The distinguished Catholic journalist and author Kevin Grant was presented with the Officer's Cross of the Order of Merit of the Republic of Poland at the Polish Embassy in London yesterday, by Ambassador Arkady Rzegocki, for "outstanding services in supporting democratic changes in Poland and for activities for the benefit of the Polish community in Great Britain."
In his acceptance speech, Mr Grant said he was "surprised and humbled" to to learn that he was to receive the award, and said: "I should like to dedicate it in four ways."

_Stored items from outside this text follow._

Relaxed structures from a DFT study of B on C's site at the 30° Shockley partial in C (Fd-3m)

They can include metastable forms and reference structures, such as a clean host or a free molecule. Learned potentials proposed many of the starting structures, and made any amorphous part.

The defect in the dipole's cell (BC575, net moment 1 μB), relaxed in r2SCAN:
576
Lattice="13.4648 -12.3769 0.6472 12.7765 12.3769 -0.4994 0 0 10.0687" pbc="T T T"
C 7.856 5.917 -0.176
C 10.813 3.851 -0.056
C 16.622 4.382 -0.073
C 12.256 5.908 -0.054
C 16.611 5.913 -0.085
C 9.327 6.429 -0.111
C 18.055 6.432 -0.128
C 9.339 7.981 -0.095
C 9.403 1.782 -0.023
C 13.779 1.799 0.015
C 10.849 2.309 -0.016
C 15.215 2.319 -0.007
C 15.183 3.859 -0.041
C 12.267 4.367 -0.044
C 13.71 6.421 -0.049
C 13.717 7.961 -0.036
C 10.814 8.487 -0.045
C 15.168 8.47 -0.044
C 10.852 10.031 0.003
C 15.191 10.01 -0.009
C 12.325 10.545 0.03
C 8.116 -0.292 0.134
C 12.402 -0.262 0.088
C 9.509 0.237 0.077
C 13.836 0.256 0.071
C 8.142 -1.853 0.206
C 16.85 -1.79 0.177
C 18.38 -4.365 0.31
C 6.736 -3.941 0.311
C 6.734 -2.454 0.303
C 5.279 -4.428 0.374
C 19.854 -3.835 0.378
C 19.857 -2.263 0.363
C 3.849 -1.86 0.467
C 21.39 -1.791 0.573
C 3.882 -0.282 0.559
C 2.501 0.25 0.622
C 21.546 -0.254 0.741
C 2.626 1.814 0.741
C 25.871 -0.264 0.762
C 24.449 0.266 0.792
C 4.128 2.316 0.804
C 4.16 3.862 0.864
C 21.675 2.41 0.976
C 21.691 3.923 1
C 5.643 4.357 0.978
C 7.12 6.444 1.046
B 20.245 0.428 1.114
C 20.252 1.941 1.078
C 8.607 3.842 1.139
C 18.791 4.409 1.113
C 18.784 5.93 1.109
C 6.024 -0.436 1.201
C 7.182 1.744 1.155
C 8.639 2.294 1.188
C 17.384 2.337 1.208
C 13.004 3.853 1.226
C 17.355 3.875 1.174
C 10.07 4.364 1.179
C 14.451 4.369 1.216
C 10.061 5.912 1.167
C 14.438 5.907 1.205
C 11.525 6.424 1.198
C 15.885 6.421 1.186
C 11.536 7.969 1.215
C 15.888 7.954 1.194
C 12.999 8.479 1.233
C 14.586 -0.258 1.34
C 11.66 0.251 1.336
C 16.021 0.265 1.317
C 11.595 1.794 1.268
C 15.956 1.808 1.254
C 13.039 2.312 1.261
C 13.031 10.022 1.274
C 14.489 10.537 1.277
C 11.745 -10.542 1.38
C 13.203 -10.029 1.384
C 13.238 -8.485 1.428
C 14.701 -7.976 1.446
C 13.236 -3.858 1.443
C 13.204 -2.318 1.41
C 10.289 -1.815 1.419
C 14.648 -1.801 1.404
C 10.229 -0.272 1.362
C 18.914 -0.243 1.366
C 7.346 0.202 1.352
C 10.354 -7.951 1.466
C 10.357 -6.422 1.478
C 14.712 -6.431 1.465
C 11.803 -5.91 1.46
C 16.176 -5.922 1.498
C 11.79 -4.373 1.452
C 16.168 -4.375 1.489
C 8.887 -3.881 1.496
C 17.63 -3.856 1.53
C 8.861 -2.344 1.464
C 17.603 -2.312 1.486
C 6.008 -1.909 1.55
C 19.059 -1.768 1.525
C 19.117 -6.454 1.621
C 7.457 -5.935 1.559
C 7.451 -4.416 1.556
C 20.593 -4.367 1.688
C 4.556 -3.916 1.657
C 4.571 -2.393 1.671
C 22.075 -3.87 1.797
C 22.105 -2.322 1.848
C 4.735 0.213 1.793
C 23.6 -1.818 1.915
C 1.779 -0.272 1.861
C 0.359 0.258 1.896
C 23.701 -0.253 2.03
C 22.291 0.294 2.075
C 4.863 1.764 2.058
C 22.37 1.859 2.186
C 6.385 2.246 2.304
C 6.384 3.822 2.287
C 20.961 4.422 2.289
C 7.855 5.918 2.341
C 19.515 2.418 2.362
C 19.51 3.922 2.357
C 7.858 4.354 2.357
C 16.625 4.38 2.443
C 16.612 5.913 2.431
C 9.326 6.431 2.407
C 18.057 6.432 2.389
C 9.337 7.984 2.424
C 9.394 1.781 2.497
C 13.782 1.799 2.531
C 18.109 1.838 2.467
C 10.846 2.307 2.502
C 15.218 2.318 2.509
C 10.812 3.85 2.461
C 15.185 3.858 2.475
C 12.267 4.366 2.473
C 12.256 5.909 2.463
C 13.711 6.421 2.467
C 13.719 7.962 2.48
C 10.811 8.488 2.473
C 15.173 8.473 2.471
C 10.846 10.033 2.521
C 15.203 10.014 2.505
C 12.319 10.546 2.548
C 13.909 -10.551 2.628
C 12.408 -0.262 2.603
C 16.746 -0.246 2.604
C 9.469 0.239 2.608
C 13.842 0.256 2.585
C 18.152 0.286 2.558
C 11.039 -10.016 2.667
C 15.383 -10.037 2.653
C 11.067 -8.475 2.705
C 15.422 -8.494 2.705
C 12.519 -7.967 2.697
C 12.527 -6.426 2.714
C 13.982 -5.915 2.719
C 9.618 -4.386 2.742
C 13.972 -4.373 2.711
C 11.058 -3.864 2.71
C 15.426 -3.859 2.725
C 11.027 -2.325 2.679
C 15.392 -2.316 2.688
C 8.119 -1.835 2.728
C 12.463 -1.805 2.657
C 16.841 -1.793 2.697
C 8.025 -0.301 2.662
C 16.898 -7.99 2.755
C 8.184 -6.437 2.794
C 16.91 -6.439 2.775
C 9.629 -5.917 2.751
C 18.381 -5.928 2.843
C 18.379 -4.366 2.829
C 6.716 -3.898 2.832
C 6.701 -2.353 2.823
C 5.277 -4.42 2.891
C 19.854 -3.837 2.899
C 19.851 -2.269 2.881
C 3.884 -1.859 2.981
C 21.376 -1.78 3.098
C 3.987 -0.302 3.063
C 2.548 0.245 3.121
C 25.857 -0.263 3.282
C 21.52 -0.226 3.303
C 24.431 0.269 3.316
C 2.638 1.809 3.252
C 4.133 2.308 3.316
C 4.163 3.859 3.378
C 20.231 0.431 3.53
C 21.669 2.393 3.496
C 21.682 3.914 3.52
C 5.644 4.355 3.494
C 20.243 1.899 3.589
C 18.788 4.41 3.638
C 18.783 5.931 3.629
C 7.12 6.444 3.564
C 7.161 1.737 3.682
C 8.632 2.288 3.707
C 17.378 2.338 3.73
C 8.603 3.839 3.657
C 13.004 3.853 3.742
C 17.353 3.876 3.695
C 10.069 4.362 3.696
C 14.45 4.369 3.732
C 10.061 5.911 3.684
C 14.437 5.907 3.721
C 11.525 6.423 3.714
C 15.884 6.421 3.702
C 11.536 7.968 3.731
C 15.886 7.952 3.712
C 13 8.479 3.748
C 11.664 0.251 3.844
C 16.006 0.263 3.841
C 11.597 1.794 3.783
C 15.951 1.809 3.775
C 13.039 2.312 3.776
C 13.033 10.022 3.787
C 14.493 10.537 3.789
C 11.739 -10.542 3.9
C 13.2 -10.028 3.902
C 13.236 -8.485 3.945
C 13.201 -2.319 3.928
C 10.29 -1.815 3.93
C 14.643 -1.802 3.923
C 10.236 -0.271 3.869
C 14.577 -0.258 3.862
C 18.946 -0.217 3.852
C 7.27 0.201 3.936
C 10.35 -7.958 3.985
C 14.7 -7.975 3.963
C 10.354 -6.426 3.996
C 14.712 -6.431 3.983
C 11.801 -5.913 3.977
C 16.176 -5.92 4.015
C 11.789 -4.375 3.969
C 16.168 -4.372 4.006
C 8.887 -3.882 4.007
C 13.235 -3.86 3.96
C 17.633 -3.85 4.047
C 8.863 -2.345 3.976
C 17.604 -2.301 4.004
C 19.072 -1.755 4.041
C 19.117 -6.454 4.137
C 7.456 -5.936 4.068
C 7.451 -4.416 4.062
C 20.592 -4.366 4.207
C 4.552 -3.92 4.178
C 4.561 -2.4 4.207
C 5.982 -1.906 4.16
C 22.072 -3.865 4.316
C 22.099 -2.312 4.373
C 23.596 -1.815 4.436
C 1.79 -0.273 4.365
C 4.657 0.219 4.376
C 0.369 0.258 4.399
C 5.969 -0.433 4.523
C 23.688 -0.251 4.563
C 22.258 0.301 4.63
C 4.842 1.774 4.587
C 22.357 1.856 4.715
C 6.378 2.258 4.824
C 6.381 3.825 4.805
C 20.959 4.419 4.809
C 19.523 2.375 4.898
C 19.515 3.906 4.876
C 7.857 4.354 4.875
C 7.856 5.917 4.858
C 16.61 5.913 4.948
C 9.327 6.43 4.922
C 18.054 6.433 4.905
C 9.339 7.983 4.939
C 9.403 1.782 5.011
C 13.777 1.799 5.049
C 18.11 1.834 4.988
C 10.849 2.309 5.018
C 15.213 2.32 5.027
C 10.814 3.851 4.978
C 15.181 3.859 4.992
C 12.267 4.367 4.99
C 16.621 4.382 4.96
C 12.256 5.908 4.979
C 13.71 6.421 4.984
C 13.718 7.961 4.997
C 10.815 8.487 4.988
C 15.168 8.47 4.989
C 10.853 10.03 5.036
C 15.191 10.01 5.024
C 13.913 -10.551 5.14
C 12.4 -0.262 5.122
C 16.755 -0.246 5.114
C 9.509 0.237 5.111
C 13.833 0.255 5.104
C 18.182 0.291 5.078
C 12.327 10.545 5.061
C 11.034 -10.018 5.187
C 15.387 -10.038 5.167
C 11.064 -8.477 5.224
C 15.423 -8.494 5.22
C 12.518 -7.968 5.215
C 12.527 -6.427 5.231
C 13.982 -5.915 5.236
C 13.971 -4.373 5.229
C 11.056 -3.864 5.228
C 15.426 -3.859 5.242
C 11.024 -2.324 5.196
C 15.391 -2.315 5.204
C 8.142 -1.853 5.24
C 12.459 -1.805 5.174
C 16.84 -1.791 5.214
C 8.116 -0.292 5.168
C 16.899 -7.992 5.271
C 8.181 -6.434 5.311
C 16.91 -6.439 5.292
C 9.626 -5.917 5.268
C 9.615 -4.385 5.259
C 18.379 -4.364 5.346
C 6.735 -3.941 5.345
C 6.734 -2.454 5.336
C 18.382 -5.928 5.36
C 5.279 -4.428 5.407
C 19.853 -3.834 5.417
C 19.85 -2.259 5.402
C 3.849 -1.86 5.5
C 21.373 -1.771 5.633
C 3.883 -0.282 5.591
C 2.502 0.25 5.654
C 25.877 -0.264 5.79
C 24.459 0.267 5.825
C 2.627 1.814 5.774
C 4.128 2.316 5.837
C 21.505 -0.216 5.897
C 4.16 3.862 5.898
C 21.667 2.391 6.026
C 21.682 3.915 6.041
C 5.643 4.357 6.012
C 18.784 4.42 6.149
C 18.78 5.937 6.143
C 7.121 6.443 6.08
C 6.025 -0.436 6.235
C 7.183 1.744 6.189
C 20.228 1.912 6.155
C 8.639 2.294 6.222
C 17.372 2.343 6.246
C 8.607 3.842 6.173
C 17.349 3.881 6.209
C 10.071 4.364 6.213
C 10.062 5.911 6.2
C 14.437 5.908 6.239
C 11.526 6.423 6.232
C 15.884 6.422 6.219
C 11.537 7.967 6.248
C 15.888 7.955 6.227
C 11.595 1.794 6.303
C 15.947 1.811 6.29
C 13.038 2.312 6.295
C 13.003 3.854 6.26
C 14.449 4.37 6.25
C 13 8.479 6.266
C 13.035 10.022 6.307
C 14.491 10.536 6.31
C 11.749 -10.542 6.414
C 13.206 -10.028 6.417
C 13.201 -2.318 6.445
C 14.643 -1.801 6.439
C 10.228 -0.272 6.396
C 14.576 -0.257 6.375
C 18.887 -0.209 6.368
C 7.346 0.203 6.386
C 11.66 0.251 6.37
C 16.003 0.266 6.353
C 13.239 -8.485 6.462
C 10.35 -7.957 6.503
C 14.702 -7.975 6.48
C 10.354 -6.425 6.513
C 14.712 -6.431 6.5
C 11.801 -5.912 6.494
C 16.177 -5.92 6.532
C 11.789 -4.375 6.486
C 16.168 -4.372 6.523
C 8.886 -3.881 6.53
C 13.235 -3.859 6.477
C 8.861 -2.344 6.499
C 17.599 -2.303 6.52
C 10.289 -1.815 6.453
C 20.212 0.435 6.496
C 7.455 -5.933 6.594
C 7.45 -4.414 6.59
C 17.631 -3.851 6.565
C 6.008 -1.908 6.583
C 19.056 -1.753 6.555
C 19.117 -6.454 6.655
C 20.595 -4.367 6.722
C 4.556 -3.915 6.69
C 4.571 -2.392 6.704
C 22.078 -3.871 6.83
C 4.735 0.213 6.827
C 22.111 -2.324 6.886
C 23.613 -1.822 6.948
C 1.784 -0.272 6.893
C 0.368 0.258 6.928
C 23.742 -0.256 7.063
C 22.36 0.276 7.122
C 4.863 1.764 7.093
C 22.391 1.857 7.224
C 6.385 2.246 7.338
C 6.384 3.822 7.321
C 20.96 4.428 7.324
C 19.506 2.455 7.4
C 19.502 3.943 7.389
C 7.858 4.353 7.391
C 7.856 5.916 7.375
C 9.328 6.428 7.44
C 18.055 6.437 7.423
C 9.394 1.781 7.532
C 18.097 1.851 7.502
C 10.846 2.307 7.537
C 15.214 2.32 7.545
C 10.812 3.85 7.495
C 15.182 3.86 7.51
C 12.267 4.366 7.508
C 16.621 4.384 7.478
C 12.256 5.909 7.497
C 16.61 5.916 7.466
C 13.711 6.422 7.502
C 9.341 7.979 7.456
C 13.72 7.962 7.515
C 10.816 8.485 7.506
C 15.173 8.473 7.506
C 15.204 10.015 7.54
C 12.406 -0.261 7.639
C 16.731 -0.243 7.635
C 9.469 0.24 7.642
C 13.838 0.256 7.621
C 18.125 0.288 7.582
C 13.779 1.8 7.566
C 10.855 10.028 7.554
C 12.327 10.544 7.581
C 13.914 -10.551 7.661
C 11.05 -10.014 7.7
C 15.385 -10.036 7.687
C 11.071 -8.474 7.739
C 15.423 -8.493 7.739
C 12.521 -7.965 7.731
C 12.529 -6.426 7.748
C 13.971 -4.373 7.746
C 11.058 -3.864 7.745
C 11.027 -2.325 7.713
C 15.39 -2.316 7.722
C 12.462 -1.805 7.692
C 16.837 -1.79 7.731
C 8.025 -0.301 7.696
C 16.898 -7.99 7.789
C 8.184 -6.433 7.828
C 16.911 -6.438 7.809
C 9.629 -5.916 7.785
C 13.983 -5.914 7.753
C 9.618 -4.385 7.776
C 15.425 -3.858 7.759
C 8.119 -1.834 7.762
C 18.382 -5.927 7.876
C 5.276 -4.417 7.926
C 18.381 -4.364 7.862
C 6.716 -3.897 7.867
C 19.858 -3.835 7.93
C 6.701 -2.352 7.858
C 19.862 -2.266 7.912
C 3.884 -1.859 8.015
C 21.401 -1.784 8.135
C 3.988 -0.302 8.098
C 2.549 0.245 8.155
C 20.279 0.432 8.216
C 25.875 -0.264 8.315
C 21.598 -0.224 8.335
C 24.463 0.266 8.347
C 2.638 1.81 8.286
C 4.133 2.308 8.35
C 4.163 3.859 8.412
C 21.683 2.399 8.52
C 5.644 4.355 8.528
C 20.26 1.91 8.572
C 21.689 3.919 8.551
C 7.121 6.443 8.597
C 7.16 1.737 8.717
C 8.632 2.288 8.742
C 8.603 3.839 8.692
C 17.351 3.881 8.73
C 10.069 4.362 8.731
C 18.786 4.424 8.669
C 10.061 5.911 8.718
C 18.781 5.938 8.663
C 11.526 6.423 8.75
C 15.883 6.421 8.738
C 15.886 7.953 8.747
C 18.975 -0.206 8.809
C 11.596 1.795 8.818
C 15.95 1.811 8.811
C 13.039 2.313 8.812
C 17.376 2.343 8.764
C 13.004 3.854 8.777
C 14.45 4.37 8.768
C 14.437 5.907 8.757
C 11.537 7.967 8.766
C 13.001 8.479 8.783
C 13.035 10.022 8.823
C 14.494 10.537 8.825
C 11.751 -10.541 8.932
C 13.206 -10.026 8.936
C 10.236 -0.27 8.904
C 14.578 -0.257 8.899
C 11.664 0.251 8.88
C 16.007 0.265 8.876
C 13.239 -8.483 8.979
C 10.354 -7.954 9.017
C 14.702 -7.974 8.997
C 10.356 -6.423 9.03
C 14.713 -6.429 9.017
C 11.802 -5.911 9.011
C 16.178 -5.919 9.049
C 11.79 -4.374 9.003
C 16.17 -4.37 9.04
C 8.888 -3.88 9.041
C 13.236 -3.859 8.995
C 8.863 -2.344 9.01
C 13.202 -2.318 8.963
C 17.61 -2.296 9.034
C 10.291 -1.815 8.965
C 14.645 -1.801 8.958
C 7.27 0.201 8.971
C 7.456 -5.932 9.102
C 7.451 -4.414 9.096
C 17.636 -3.848 9.08
C 19.082 -1.746 9.06
C 19.118 -6.455 9.171
C 20.595 -4.368 9.238
C 4.552 -3.919 9.214
C 4.561 -2.4 9.242
C 5.982 -1.905 9.194
C 22.079 -3.874 9.346
C 22.112 -2.331 9.399
C 1.792 -0.273 9.403
C 4.657 0.219 9.411
C 0.371 0.258 9.437
C 23.608 -1.821 9.466
C 5.969 -0.433 9.559
C 23.717 -0.252 9.58
C 22.305 0.286 9.621
C 4.842 1.774 9.622
C 22.369 1.856 9.737
C 6.381 3.826 9.839
C 20.964 4.424 9.837
C 6.377 2.258 9.858
C 19.536 2.385 9.898
C 19.52 3.912 9.893
C 7.857 4.354 9.909
C 18.125 1.837 10.013
C 16.777 -0.246 10.14
C 18.221 0.3 10.086
C 13.915 -10.551 10.176
C 11.04 -10.016 10.217
C 15.387 -10.038 10.203
C 12.52 -7.966 10.248
C 11.025 -2.324 10.231
C 15.396 -2.313 10.238
C 12.461 -1.805 10.209
C 11.069 -8.474 10.256
C 15.424 -8.494 10.254
C 16.899 -7.992 10.305
C 8.183 -6.431 10.343
C 12.529 -6.426 10.265
C 16.911 -6.439 10.326
C 9.628 -5.914 10.302
C 13.983 -5.914 10.27
C 9.616 -4.383 10.293
C 13.973 -4.372 10.263
C 11.056 -3.863 10.262
C 15.428 -3.857 10.276
C 18.382 -5.928 10.393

"First, to the memory of those whom, with the aid and encouragement of my Polish friends and the late Sir Edward Heath, I was able to help in Poland at a dark and dangerous time. Foremost among these was Wladislaw Bartoszewski, a hero, my friend, and the guest at our home of my late wife Maureen, and me; Maureen was with me at Crystal Palace for the visit of Pope John Paul in 1982. Bartoszewski was then Professor of Modern History in Lublin University, and in later, brighter days your Ambassador to Vienna and then your country's Foreign Minister. But there were also Tadeusz Mazowiecki, editor of Znak, Wiez and Solidarity Weekly, and Kazimierz Janusz, the Christian writer and philosopher. And I do not forget the murdered Fr Jerzy Popieluszko. I was editor in those days of the Aid to the Church in Need Mirror. Fr Werenfried and I agreed the headline: "They hated him without cause".
"Second there is Sir Edward Heath himself, a great British and European statesman, tireless in his labours to release detainees in Poland and who told Professor Bartoszewski, when I was at last able to introduce the two men, that he and Lord Carrington, the Foreign Secretary, had been able to do much more, working quietly in the background, than by any public action. As a diplomat, Sir, you know the truth of this.
"Third, I dedicate this honour to my Polish friends from those days, without whom I would have accomplished nothing. They are represented today by the indefatigable Krystyna Mochlinska, widow of the late and eminent servant of the cause of free Poland, Kazimierz Mochlinski. But I must also mention with profound affection Zdzislaw Walaszewski, editor of Gazeta Niedzielna, and Jerzy Kulczycki, always wise and calm, who shepherded us around Poland in November 1983, six journalists without journalist visas. Christopher Howse, one of them, is here with us today. One fruit of this visit was that a supply of paper was organised that enabled KUL, the Catholic University of Lublin, to resume its academic printing programme. I think of Olgierd Stepan, granite-principled, and a leading figure in the Polish Catholic community in Britain. And, always, in support, the Veritas Foundation. Through the newspaper I then served, The Universe, we organised Easter greetings to many, many political detainees, astonishing their gaolers!
"My fourth and last dedication is to the 18,300 Jews murdered in Majdanek on 3 November 1943 whom we all, Jews, Christians, people of all faiths and none, commemorated in the 4th November 1984 Majdanek Massacre Walk through London to the Jewish Memorial. It was 18.3 miles, a footstep for each person. Not one of them is forgotten. I honour each of them, at this moment. Two Jewish ladies wept openly when the late Archbishop Boleslaw Pylak of Lublin and my late friend Rabbi Hugo Gryn, an Auschwitz survivor, prayed at the Memorial together."
Kevin Grant concluded by thanking President Andrzej Duda for the honour, and expressing his appreciation to all present.
The presentation ceremony and reception was attended by church leaders, representatives from the Polish community, colleagues, friends and family members.
The Order of Merit of the Republic of Poland (Order Zasługi Rzeczypospolitej Polskiej) is a Polish honour created in 1974, awarded to those who have rendered great service to Poland. It is granted to foreigners or Poles resident abroad.